Molecular Studies and Advanced Visualization of the Trapping of Methane Nanobubbles during Hydrate Growth.

The potential application of gas hydrates in storing clean energy has increased the interest in studying clathrate hydrates of gases like methane, CO(2), and hydrogen. In this work, we conduct large-scale molecular studies of methane hydrate growth and visualize the simulation results using mixed reality (MR) headsets and regular two-dimensional snapshots of the simulation domain. The results show the novel molecular observation of the trapping of gas nanobubbles within the growing solid hydrate. Our first-of-a-kind visualization of the internal hydrate structures in mixed reality enabled the length measurements of the simulation domain and nanobubble sizes, which showed that the gas nanobubbles were up to 9 nm in diameter.
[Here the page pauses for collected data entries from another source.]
Si 2.624 5.395 14.068
Si 5.211 8.074 14.111
Si 2.538 -0.033 14.157
Si 7.979 5.358 14.18
Si 6.678 9.574 15.13
Si 9.223 1.31 15.273
Si 9.461 6.753 15.371
Si 1.1 9.425 15.375
Si 3.955 1.294 15.534
Si 1.3 4.066 15.493
Si 6.58 4.012 15.583
Si 3.918 6.702 15.595
Si 8.143 8.349 16.4
Si 10.327 -0.28 16.532
Si 1.937 7.58 16.545
Si 5.537 -0.034 16.714
Si 0.306 5.83 16.681
Si 7.658 2.272 16.755
Si 2.912 2.951 16.866
Si 5.13 5.197 17.08
O 9.194 9.488 17.185
O 6.618 1.083 17.3
O 7.042 7.666 17.343
O 4.015 4.019 17.541
H 8.355 2.807 17.949
O 4.972 9.871 17.939
O 10.598 0.431 17.998
H 2.023 8.046 17.964
O -0.026 5.435 18.213
O 2.345 2.298 18.253
O 5.695 5.791 18.501
H 3.262 7.628 18.697
Hf 6.03 8.033 19.003
Hf 9.255 10.244 19.287
Hf 0.99 1.421 19.443
O 7.728 9.008 19.419
O 3.806 7.842 19.479
O 1.68 10.309 19.519
Hf 3.69 10.151 19.696
O 10.583 2.863 19.793
O 8.102 0.896 19.888
O 4.372 1.106 19.922
O 8.588 6.17 19.874
Hf 10.123 4.881 19.968
O 5.984 3.034 20.075
Hf 3.959 3.197 20.263
O 10.107 8.766 20.312
O 2.477 4.57 20.515
Hf 6.829 4.967 20.468
O 5.446 9.682 20.573
O 8.516 3.796 20.656
O 6.513 7.135 20.706
O 10.496 0.394 20.762
Hf 6.287 0.873 20.804
O 2.1 1.982 21.056
O 4.81 5.065 21.082
Hf 8.378 7.855 21.175
Hf 3.272 6.547 21.252
Hf 9.214 2.026 21.375
Hf 0.855 9.599 21.476
O 0.345 5.295 21.56
O 1.508 7.661 21.598
O 2.949 10.104 21.61
O 7.547 9.947 21.902
O 7.321 1.935 22.193
O 4.036 2.888 22.277
Hf 1.63 3.796 22.308
O 4.407 7.696 22.26
O 9.134 6.378 22.436
O 6.902 4.967 22.503
O 5.227 0.459 22.63
O -0.231 2.824 22.567
Hf 3.176 0.869 22.777
Hf 5.676 9.133 22.779
O 10.173 8.762 22.853
O 3.027 5.436 22.971
Hf 0.147 6.782 23.032
O 1.086 -0.221 23.247
O 7.406 7.986 23.224
Hf 5.037 4.524 23.268
O 9.222 0.764 23.404
O 2.017 2.268 23.691
Hf 8.597 9.761 23.728
Hf 7.839 6.025 24.039
Hf 0.192 1.476 24.111
Hf 6.788 1.494 24.116
O 0.855 5.047 24.081
O 6.038 3.264 24.401
O 1.637 7.724 24.366
O 6.653 10.364 24.447
O 3.301 -0.254 24.498
O 5.734 6.011 24.522
O 4.959 8.595 24.753
O 9.928 6.663 24.856
Hf 2.603 5.982 25.004
O 3.689 4.246 25.121
O 8.543 4.44 25.238
Hf 1.657 9.573 25.298
O 5.111 1.36 25.592
O 0.236 2.86 25.556
O 8.854 9.624 25.707
O 0.729 0.405 25.797
O 7.988 1.517 25.776
Hf 10.508 4.807 25.796
O 7.647 7.077 25.838
Hf 4.783 10.288 25.906
Hf 5.673 7.27 26.12
Hf 4.363 2.989 26.467
O 3.655 6.843 26.51
O 1.409 5.664 26.585
Hf 9.412 7.783 26.589
O 0.341 8.723 26.734
O 3.054 9.507 26.792
Hf 7.797 3.292 26.873
O 5.935 4.172 26.923
O 6.206 9.191 27.057
Hf 8.019 -0.136 27.334
Hf 0.479 1.833 27.381
O 2.499 2.704 27.377
O 9.778 3.401 27.371
O 9.888 6.003 27.525
O 4.501 0.327 27.949
O 9.824 0.505 27.877
O 7.104 1.691 28.036
O 6.117 6.728 28.124
Hf 2.356 6.676 28.166
O 8.908 8.918 28.219
O 1.434 0.226 28.556
O 3.681 5.274 28.698
Hf -0.069 9.734 28.719
O 4.734 2.938 28.783
O 7.826 4.321 28.751
Hf 3.123 9.944 28.825
Hf 5.856 4.882 28.908
Hf 10.089 4.638 29.043
O 1.635 8.478 29.005
O 0.523 2.988 29.102
O 6.926 -0.46 29.191
Hf 2.491 3.624 29.199
O 1.207 5.377 29.21
O 4.338 8.411 29.222
Hf 6.326 8.471 29.203
Hf 5.647 1.157 29.299
O 7.457 7.353 30.499
O 10.212 10.252 30.536
O 4.418 -0.059 30.639
O 2.758 2.421 30.767
O 5.359 4.837 30.818
H 7.236 2.292 30.914
O 9.768 5.112 30.932
H 2.63 7.001 31.187
O 6.058 9.002 31.578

This is bigger than the simulation domain commonly used in atomistic gas hydrate studies, which explains why this is the first observation of the trapping of methane gas nanobubbles within a growing hydrate. Furthermore, our estimates of the increased storage due to the trapping of the nanobubbles indicate a 37% increase in the weight percentage of methane stored. Although this work focused on nanobubble-enhanced methane storage in hydrates, the idea, methods, and tools developed can be leveraged to enhance the storage of other gases, like hydrogen and CO(2). This study also revealed that the presence of gas nanobubbles accelerates the rate of hydrate formation, which is consistent with experimental observations. Finally, we expect our workflow for MR visualization of gas hydrate structures to facilitate other novel observations and insights from molecular dynamics (MD) studies of gas hydrates.